YOUR INSTRUCTIONS: Everything in the listing below must be set down again exactly.

GIVEN MATERIAL:
Content starts
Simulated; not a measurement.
{"formula": "Ag6PdF12", "space_group": "R-3", "property": "electric field gradients and quadrupole couplings", "method": {"name": "r²SCAN", "program": "dft", "known_error": "In our tests on 74 crystals, none a known magnet or with a U, 83 quadrupole couplings lay typically 10% from the measured ones, but small ones can be far off, and in four salts with nearly degenerate d orbitals Fe's Mössbauer splittings were mostly 1.6 to 3 times too large."}, "notes": ["The gradients are for atoms at rest. Vzz is the tensor's principal value of largest size. A site's number counts its element's sites in the structure's order.", "The gradients are those of the magnetic state, whose order, uneven filling of the orbitals or slight distortion can give a site a gradient or an asymmetry that the structure's symmetry forbids. Where it makes a site's atoms differ, the largest is given.", "The remaining notes are on the crystal's structure and ground state.", "Without a U, r²SCAN can turn an insulating oxide or halide with moments into a metal.", "r²SCAN can give a metal moments that are too large, or that the real one lacks, and can choose the wrong order."], "caution": "Some of these results are doubtful; see the notes after them.", "values": {"sites": {"Ag": {"Vzz_1e21_V_per_m2": 1.91, "asymmetry": 0.9, "Vzz_axis": "at 37° to its shortest bond (to F)"}, "Pd": {"Vzz_1e21_V_per_m2": null}, "F1": {"Vzz_1e21_V_per_m2": 6.1, "asymmetry": 0.6}, "F2": {"Vzz_1e21_V_per_m2": 19.4, "asymmetry": 0.11}}}, "structure": {"cell": {"a": 10.103, "c": 9.454}, "sites": [["Ag", "18f", 0.044, 0.2507, 0.6516], ["Pd", "3a", 0, 0, 0], ["F", "18f", 0.0194, 0.233, 0.4007], ["F", "18f", 0.0534, 0.1802, 0.8841]], "relaxed_in": "r²SCAN", "starting_structure": "a calculated one from the Alexandria database"}, "ground_state": {"method": "r²SCAN", "program": "dft", "energy_above_hull_meV_per_atom": 3, "magnetic_order": "ferromagnetic"}, "notes_on_the_results": {"notes": ["In 10²¹ V/m², Vzz comes out as −1.45 (asymmetry 0.00) at Pd. That isn't given as a value, since it's what is left of large parts that cancel, on which our codes have disagreed.", "By Löwdin's projections, Ag's d orbitals hold 9.69 electrons, and dxy + dx²−y² − (dxz + dyz)/2 − dz² is +0.10, with z along the axis of Vzz. These counts move charge from anions to cations, so they compare only between sites with like neighbours, and to about 0.03 electron. A positive imbalance makes Vzz more positive, but uneven p orbitals, which aren't counted, often outweigh it.", "At F1 and F2, a coarser mesh of k-points may change the gradient by up to a quarter, or by 0.04 × 10²¹ V/m² where it is small.", "Where the asymmetry is near 1, Vzz's sign and axis say little.", "The remaining notes are on the crystal's structure and ground state.", "The ground state's Fermi level lies about 0.3 eV below a gap of about 0.6 eV, with 2 holes between them for every 19 atoms."]}, "run_times": {"this_property": ["r²SCAN single point with electric field gradients, 2 runs (19 atoms, spin-polarised): 48 s (325 k-points) and 1.7 min (800 k-points) on 16 vCPUs (AMD EPYC).", "r²SCAN single point (19 atoms, 432 k-points, spin-polarised): 60 s on 16 vCPUs (AMD EPYC).", "Together these used 56 vCPU-minutes."]}}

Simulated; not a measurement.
{"formula": "VP2Se6", "space_group": "R3", "property": "magnetic moments under pressure", "method": {"name": "r²SCAN+rVV10, from cells of slightly less and more volume with the shape and atoms relaxed, at 0 K", "program": "dft", "known_error": "In our tests of r²SCAN on three strongly magnetic metals, the net moment's fall with pressure was within 12% of the measured one in two of them, but three times too small in YFe₂, and in 29 crystals whose d ln m/d ln V was 1 or more, another meta-GGA found no magnetic order in half, and typically differed by a factor of two in the rest."}, "notes": ["Its molecules, chains or layers are only weakly bound to one another, so the modulus, and any slope per GPa, is rough.", "The remaining notes are on the crystal's structure and ground state.", "r²SCAN+rVV10 can give a metal moments that are too large, or that the real one lacks, and can choose the wrong order."], "caution": "Some of these results are doubtful; see the notes after them.", "values": {"log_moment_slope_with_log_volume": -0.03, "hydrostatic_bulk_modulus_GPa": 19.3}, "structure": {"cell": {"a": 6.236, "c": 19.621}, "sites": [["V", "3a", 0, 0, 0], ["P", "3a", 0, 0, 0.2773], ["P", "3a", 0, 0, 0.3884], ["Se", "9b", 0.021, 0.3608, 0.7502], ["Se", "9b", 0.0222, 0.6608, 0.583]], "relaxed_in": "r²SCAN+rVV10", "starting_structure": "a calculated one from the Alexandria database"}, "ground_state": {"method": "r²SCAN+rVV10", "program": "dft", "energy_above_hull_meV_per_atom": 14, "magnetic_order": "antiferromagnetic", "kind_of_order_is_decided_in_this_method": false}, "notes_on_the_results": {"notes": ["With 2% less and more volume (steps of 0.02 in ln V), and the shape and atoms relaxed, in the same magnetic order, the pressure changes by +0.42 and −0.36 GPa, which is a bulk modulus of 19.3 GPa. Each 1% of volume changes a by 0.17% and c by 0.66%.", "The integral of the spin density's size, which is 0.26 μB per atom, changes by +0.05% when squeezed and by −0.05% when stretched, so d ln m/d ln V is −0.03.", "Its elastic constants didn't settle whether the structure is mechanically stable, and these results are for it with its symmetry kept.", "The remaining notes are on the crystal's structure and ground state.", "The magnetic order is undecided, since the orders that were compared may have ended in different structures or states.", "Against the structure on which the magnetic orders were first compared, the lowest one's relaxation strains the crystal by up to 1.1% and shifts atoms by up to 0.12 Å.", "The V ions lie on a symmetry axis and, by a rough count from the net moment, may have their d level partly filled, and no run started from a Jahn–Teller distortion that alternates from ion to ion. So r²SCAN+rVV10 could have missed a gap that needs such a distortion, or an order of the orbitals or charges.", "The ground state's bands, in r²SCAN+rVV10, touch or overlap only slightly, and that functional can close a real gap."]}, "run_times": {"this_property": ["r²SCAN+rVV10 relaxation in a fixed cell, 5 runs (36 atoms, 128 k-points, spin-polarised): from 74 s (1 step) to 2.5 min (5 steps) on 16 vCPUs (AMD EPYC), summing to 9.7 min."]}}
Content ends
EXERCISE RESULT:
Simulated; not a measurement.
{"formula": "Ag6PdF12", "space_group": "R-3", "property": "electric field gradients and quadrupole couplings", "method": {"name": "r²SCAN", "program": "dft", "known_error": "In our tests on 74 crystals, none a known magnet or with a U, 83 quadrupole couplings lay typically 10% from the measured ones, but small ones can be far off, and in four salts with nearly degenerate d orbitals Fe's Mössbauer splittings were mostly 1.6 to 3 times too large."}, "notes": ["The gradients are for atoms at rest. Vzz is the tensor's principal value of largest size. A site's number counts its element's sites in the structure's order.", "The gradients are those of the magnetic state, whose order, uneven filling of the orbitals or slight distortion can give a site a gradient or an asymmetry that the structure's symmetry forbids. Where it makes a site's atoms differ, the largest is given.", "The remaining notes are on the crystal's structure and ground state.", "Without a U, r²SCAN can turn an insulating oxide or halide with moments into a metal.", "r²SCAN can give a metal moments that are too large, or that the real one lacks, and can choose the wrong order."], "caution": "Some of these results are doubtful; see the notes after them.", "values": {"sites": {"Ag": {"Vzz_1e21_V_per_m2": 1.91, "asymmetry": 0.9, "Vzz_axis": "at 37° to its shortest bond (to F)"}, "Pd": {"Vzz_1e21_V_per_m2": null}, "F1": {"Vzz_1e21_V_per_m2": 6.1, "asymmetry": 0.6}, "F2": {"Vzz_1e21_V_per_m2": 19.4, "asymmetry": 0.11}}}, "structure": {"cell": {"a": 10.103, "c": 9.454}, "sites": [["Ag", "18f", 0.044, 0.2507, 0.6516], ["Pd", "3a", 0, 0, 0], ["F", "18f", 0.0194, 0.233, 0.4007], ["F", "18f", 0.0534, 0.1802, 0.8841]], "relaxed_in": "r²SCAN", "starting_structure": "a calculated one from the Alexandria database"}, "ground_state": {"method": "r²SCAN", "program": "dft", "energy_above_hull_meV_per_atom": 3, "magnetic_order": "ferromagnetic"}, "notes_on_the_results": {"notes": ["In 10²¹ V/m², Vzz comes out as −1.45 (asymmetry 0.00) at Pd. That isn't given as a value, since it's what is left of large parts that cancel, on which our codes have disagreed.", "By Löwdin's projections, Ag's d orbitals hold 9.69 electrons, and dxy + dx²−y² − (dxz + dyz)/2 − dz² is +0.10, with z along the axis of Vzz. These counts move charge from anions to cations, so they compare only between sites with like neighbours, and to about 0.03 electron. A positive imbalance makes Vzz more positive, but uneven p orbitals, which aren't counted, often outweigh it.", "At F1 and F2, a coarser mesh of k-points may change the gradient by up to a quarter, or by 0.04 × 10²¹ V/m² where it is small.", "Where the asymmetry is near 1, Vzz's sign and axis say little.", "The remaining notes are on the crystal's structure and ground state.", "The ground state's Fermi level lies about 0.3 eV below a gap of about 0.6 eV, with 2 holes between them for every 19 atoms."]}, "run_times": {"this_property": ["r²SCAN single point with electric field gradients, 2 runs (19 atoms, spin-polarised): 48 s (325 k-points) and 1.7 min (800 k-points) on 16 vCPUs (AMD EPYC).", "r²SCAN single point (19 atoms, 432 k-points, spin-polarised): 60 s on 16 vCPUs (AMD EPYC).", "Together these used 56 vCPU-minutes."]}}

Simulated; not a measurement.
{"formula": "VP2Se6", "space_group": "R3", "property": "magnetic moments under pressure", "method": {"name": "r²SCAN+rVV10, from cells of slightly less and more volume with the shape and atoms relaxed, at 0 K", "program": "dft", "known_error": "In our tests of r²SCAN on three strongly magnetic metals, the net moment's fall with pressure was within 12% of the measured one in two of them, but three times too small in YFe₂, and in 29 crystals whose d ln m/d ln V was 1 or more, another meta-GGA found no magnetic order in half, and typically differed by a factor of two in the rest."}, "notes": ["Its molecules, chains or layers are only weakly bound to one another, so the modulus, and any slope per GPa, is rough.", "The remaining notes are on the crystal's structure and ground state.", "r²SCAN+rVV10 can give a metal moments that are too large, or that the real one lacks, and can choose the wrong order."], "caution": "Some of these results are doubtful; see the notes after them.", "values": {"log_moment_slope_with_log_volume": -0.03, "hydrostatic_bulk_modulus_GPa": 19.3}, "structure": {"cell": {"a": 6.236, "c": 19.621}, "sites": [["V", "3a", 0, 0, 0], ["P", "3a", 0, 0, 0.2773], ["P", "3a", 0, 0, 0.3884], ["Se", "9b", 0.021, 0.3608, 0.7502], ["Se", "9b", 0.0222, 0.6608, 0.583]], "relaxed_in": "r²SCAN+rVV10", "starting_structure": "a calculated one from the Alexandria database"}, "ground_state": {"method": "r²SCAN+rVV10", "program": "dft", "energy_above_hull_meV_per_atom": 14, "magnetic_order": "antiferromagnetic", "kind_of_order_is_decided_in_this_method": false}, "notes_on_the_results": {"notes": ["With 2% less and more volume (steps of 0.02 in ln V), and the shape and atoms relaxed, in the same magnetic order, the pressure changes by +0.42 and −0.36 GPa, which is a bulk modulus of 19.3 GPa. Each 1% of volume changes a by 0.17% and c by 0.66%.", "The integral of the spin density's size, which is 0.26 μB per atom, changes by +0.05% when squeezed and by −0.05% when stretched, so d ln m/d ln V is −0.03.", "Its elastic constants didn't settle whether the structure is mechanically stable, and these results are for it with its symmetry kept.", "The remaining notes are on the crystal's structure and ground state.", "The magnetic order is undecided, since the orders that were compared may have ended in different structures or states.", "Against the structure on which the magnetic orders were first compared, the lowest one's relaxation strains the crystal by up to 1.1% and shifts atoms by up to 0.12 Å.", "The V ions lie on a symmetry axis and, by a rough count from the net moment, may have their d level partly filled, and no run started from a Jahn–Teller distortion that alternates from ion to ion. So r²SCAN+rVV10 could have missed a gap that needs such a distortion, or an order of the orbitals or charges.", "The ground state's bands, in r²SCAN+rVV10, touch or overlap only slightly, and that functional can close a real gap."]}, "run_times": {"this_property": ["r²SCAN+rVV10 relaxation in a fixed cell, 5 runs (36 atoms, 128 k-points, spin-polarised): from 74 s (1 step) to 2.5 min (5 steps) on 16 vCPUs (AMD EPYC), summing to 9.7 min."]}}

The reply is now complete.